The Broadcasting Board of Governors and the U.S. Congress need to work together to reform the Voice of America and the BBG’s even more dysfunctional IBB bureaucracy. But there is at least some reason to be optimistic that Radio Free Europe / Radio Liberty will continue its high-level intellectual response to Putin’s propaganda. For the time being, U.S. taxpayer’s money would be better invested with RFE/RL for any new outreach to Russia, but the Voice of America cannot be allowed to be destroyed by BBG/IBB bureaucracy and some of its own failed managers because it is still very much needed in many other parts of the world.
Показ кошачьих мод в Нью-Йорке (Cat Fashion Show in New York | Voice of America Russian Service Video Report
Великая Депрессия была крупнейшим в истории США экономическим кризисом.
Posted by Голос Америки on Thursday, August 6, 2015
In 2011, the official evaluator Dr. Nikolay Rudenskiy, deputy editor of the independent Russian online media outlet Grani.ru, told the BBG:
“History also matters. There is an apparent scarcity of historical themes on the VOA site. Meanwhile, there is a growing interest in public historical debate in Russia, and the site shouldn’t stay away from it.”
Dr. Rudenskiy’s advice appears to be for whatever reason still ignored. He also concluded in 2011 that the VOA Russian service website had a “pro-Putin bias”
We suspect that the VOA Russian service production of videos such as the one on the Great Depression in the U.S. and the one on the Cat Fashion Show in New York may be driven by a desire to attract an audience with content that would appeal to anti-American Russians fed by Putin’s propaganda. Such poorly-produced videos, in terms of concept, content and balance, as well as production values, might even be used by a Kremlin-approved Russian TV station wanting to show that America is a country in an economic and cultural decline.
Such program placement may please some BBG officials who can then point to higher audience figures for VOA in Russia. We believe that VOA’s audience in many countries is gained through such questionable program placement. Audience reach claimed by the BBG for VOA is also questionable. It is certainly true that such placement in some cases has little to do with mission-support and may have little or even negative impact. Self-censorship of placement programs is often practiced and encouraged by the management to avoid news or other topics that may offend foreign governments and in some cases to include topics that would be well received.

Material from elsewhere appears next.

{"formula": "Zn2NbTi9", "sg": "P4/mmm, tetragonal", "case": "neutral titanium-site vacancy (VTi) (site 1 of 4), 24-atom cell", "xc": "r2SCAN", "remark": "doubtful: the average over energy may be far from the value at the Fermi level itself, and can even change the other way", "density of states within about 0.4 eV of the Fermi level [states/eV per atom]": 1.214}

One former highly regarded and successful Russian Service broadcaster suggested that Dr. Aron, who was a popular weekly contributor at the Voice of America’s Russian language radio and television show Gliadya iz Ameriki (Looking from America) from 1990 to 2004, should launch a full BBG Board review of current VOA Russian service programming, starting with an analysis of its leadership and management which was the focus of the Office of Inspector General (OIG) September 2013 “Inspection of U.S. International Broadcasting to Russia.” Some of the OIG report’s findings may still be relevant judging by the service’s uneven performance and its failure to report on the significance for Putin’s Russia of Robert Conquest’s landmark research after the news of his death was announced last week.